With inferences options will add a dedicated graph named urn:x-topbraid:inferences
, which has any triples inferred via SHACL or SPIN rules.
Note
Inferences are computed on-the-fly and therefore the export may be slow.
Publish for Explorer Users
On an EDG server that is paired with a TopBraid Explorer Server (for read-only access), managers can publish it to the Explorer for viewing.
Note
The working copies of all published asset collections might or might not be viewable, depending on the Explorer’s administrative configuration.
Any manager of an asset collection can control its Explorer publication status by selecting Export > Publish Glossary for Explorer Users. The view shows a Status drop-down for the asset collection, which indicates whether the asset collection was ever Published or not (Unpublished).
It also lists any included asset collections that might also require publication.
Ensure that all included graphs are either already present on the Explorer server or published along with the asset collection. Changing the status causes the following action.
Current Status |
Chosen Option |
Result |
---|---|---|
Unpublished |
Published |
Sends a copy of the asset collection and selected includes to the Explorer server. Changes the source collection’s status to Published. |
Published |
Update Published Copy |
Re-sends a current copy and selected includes to the Explorer server, overwriting the previous version(s). Keeps the source collection’s status as Published. |
Published |
Unpublished |
Deletes the asset collection on the Explorer server. Changes the source collection’s status to Unpublished. |
GraphQL Queries
This options allows users of the collection to retrieve and modify asset collection data using new or saved GraphQL queries.
See GraphQL for details.
Asset Collection Specific Exports
These exports are only available for specific collection types
Export Hierarchy Spreadsheet
Export Hierarchy Spreadsheet is available under the Export tab only for Taxonomies collections. It outputs an entire taxonomy tree in a spreadsheet compatible format.
Export Concept Overview Spreadsheet
Export Concept Overview Spreadsheet is available under the Export tab only for Taxonomies collections. It outputs all taxonomy concepts in a spreadsheet compatible format. For each concept, this output includes every available property as a spreadsheet column.
Export Ontology as RDF Schema File
Export Ontology as RDF Schema File is available under the Export tab only for Ontologies collections. It produces a simple, approximated RDF Schema version of the current ontology in SHACL. The output in in Turtle format.
Export Ontology as OWL File
Export Ontology as OWL File is available under the Export tab only for Ontologies collections. It produces a simple, approximated OWL version of the current ontology in SHACL. The output in in Turtle format.

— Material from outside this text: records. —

Calculated properties

Within PBE0-D3(BJ)//ωB97X-D3(BJ), the gas-phase dissociation CrO2(OH) → CrO2 + OH (remark: not checked against measurements; the double hybrid and the other functionals disagree) is found to have a 0 K bond dissociation energy of 3.83 eV.
Within r2SCAN-D4//ωB97X-D3(BJ), the gas-phase dissociation IrMeCl2 → IrCl2 + CH3 (remark: not checked against measurements) is found to have a 0 K bond dissociation energy of 2.36 eV.
Within r2SCAN-D4//ωB97X-D3(BJ), the gas-phase dissociation Sn(NMe2)4 → Sn(NMe2)3 + NMe2 (remark: not checked against measurements) is found to have a 0 K bond dissociation energy of 1.87 eV.
the gas-phase dissociation Mo(MeCp)(NO) → Mo(MeCp) + NO was studied in B2GP-PLYP-D3(BJ)//ωB97X-D3(BJ) (remark: not checked against measurements; a ground state's spin is unsure; spin-contaminated), where its 0 K bond dissociation energy equals 3.35 eV.
Within r2SCAN-D4//ωB97X-D3(BJ), vapor-phase Fe(C₄H₆)(CO)₂ splitting into neutral Fe(C₄H₆)(CO) and CO fragments (ligand: butadiene) (remark: not checked against measurements; a ground state's spin is unsure) is found to have a 0 K bond dissociation energy of 1.55 eV.
Within B2GP-PLYP-D3(BJ)//ωB97X-D3(BJ), the gas-phase dissociation Mg(thd)2 → Mg(thd) + thd (thd: 2,2,6,6-tetramethyl-3,5-heptanedionato) (remark: not checked against measurements) is found to have a 0 K bond dissociation energy of 5.65 eV.
Within B2GP-PLYP-D3(BJ)//ωB97X-D3(BJ), the removal of one hydrogen atom from an isolated CHBr molecule to leave CBr (remark: not checked against measurements; a ground state's spin is unsure) is found to have a 0 K bond dissociation energy of 3.32 eV.
the gas-phase dissociation GeHF2 → GeHF + F was studied in PBE0-D3(BJ)//ωB97X-D3(BJ) (remark: not checked against measurements), where its 0 K bond dissociation energy equals 3.82 eV.
Within CCSD(T)//ωB97X-D3(BJ), the gas-phase dissociation RhO(OH) → RhO + OH (remark: not checked against measurements; some of this molecule's thresholds have a large triples correction) is found to have a 0 K bond dissociation energy of 3.24 eV.
vapor-phase RhCl(PF₃) splitting into neutral RhCl and PF₃ fragments was studied in ωB97M-V//ωB97X-D3(BJ) (remark: not checked against measurements; a ground state's spin is unsure), where its 0 K bond dissociation energy equals 1.64 eV.
Within B2GP-PLYP-D3(BJ)//ωB97X-D3(BJ), the gas-phase dissociation SiF2(NEtMe) → SiF(NEtMe) + F (remark: not checked against measurements) is found to have a 0 K bond dissociation energy of 4.48 eV.
Within CCSD(T)//ωB97X-D3(BJ), the removal of one hydrogen atom from an isolated WHF₃ molecule to leave WF₃ (remark: not checked against measurements; a ground state's spin is unsure) is found to have a 0 K bond dissociation energy of 2.83 eV.
Within B2GP-PLYP-D3(BJ)//ωB97X-D3(BJ), the removal of one chlorine atom from an isolated AgCl(PH₃) molecule to leave Ag(PH₃) (remark: not checked against measurements) is found to have a 0 K bond dissociation energy of 4.29 eV.
Within B2GP-PLYP-D3(BJ)//ωB97X-D3(BJ), the gas-phase dissociation Ni(CO)3(PF3) → Ni(CO)3 + PF3 (remark: not checked against measurements) is found to have a 0 K bond dissociation energy of 1.60 eV.
the gas-phase dissociation TiCl2(OMe)2 → TiCl(OMe)2 + Cl was studied in PBE0-D3(BJ)//ωB97X-D3(BJ) (remark: not checked against measurements), where its 0 K bond dissociation energy equals 4.10 eV.
the gas-phase dissociation 1,3,5-C6H3F3 → C6H2F3 (SMILES Fc1[c]c(F)cc(F)c1) + H (parent molecule: 1,3,5-trifluorobenzene) was studied in PBE0-D3(BJ)//ωB97X-D3(BJ) (remark: not checked against measurements), where its 0 K bond dissociation energy equals 4.93 eV.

Export Crosswalk as Spreadsheet
Export Crosswalk as Spreadsheet is available under the Export tab only for Crosswalks collections. It creates a comma-separated spreadsheet containing one row for each mapping in a Crosswalk.
Export Avro JSON
Export Avro JSON is available under the Export tab only for Data Assets collections. It creates one or more Avro files in JSON format for database tables and allows users to select the tables to export.
Normalized Concepts
Normalized Concepts (Troubleshooting) is available under the Export tab only for Content Tagsets collections. It generates a normalized version of the Tagging vocabulary used in a Content Tag Set, as it would be seen by AutoClassifier (useful for troubleshooting). The output is in Turtle format.
Export to S3
Setup
From Server Administration in EDG, configure your S3 bucket in External System Integration Management.
Choose authentication type appropriate for your organization. https://docs.aws.amazon.com/sdk-for-java/v1/developer-guide/credentials.html#credentials-default
Test the connection after saving.
In EDG Configuration, select the bucket for the default location for S3 storage for your EDG application and save.
Using the S3 Export
S3 Export uses the Basket feature of EDG.
Add your collection(s) to the Basket:
Navigate to the Basket:
Check the collections you want to export and select Export to S3:
Version will be added from the version metadata in the collection automatically. Change any settings here and then submit:
The export will run in the background. An Administrator can check on the status through the Server Administration – Scheduled Jobs page. Once the job completes, it is no longer listed on this page. Success or failure is logged to Tomcat logs and also notifications sent (if enabled).
If email is configured on the EDG application, the user who submits the export will get an email notification when it is complete.
The folders are automatically created in S3 for the type of collection that is being exported.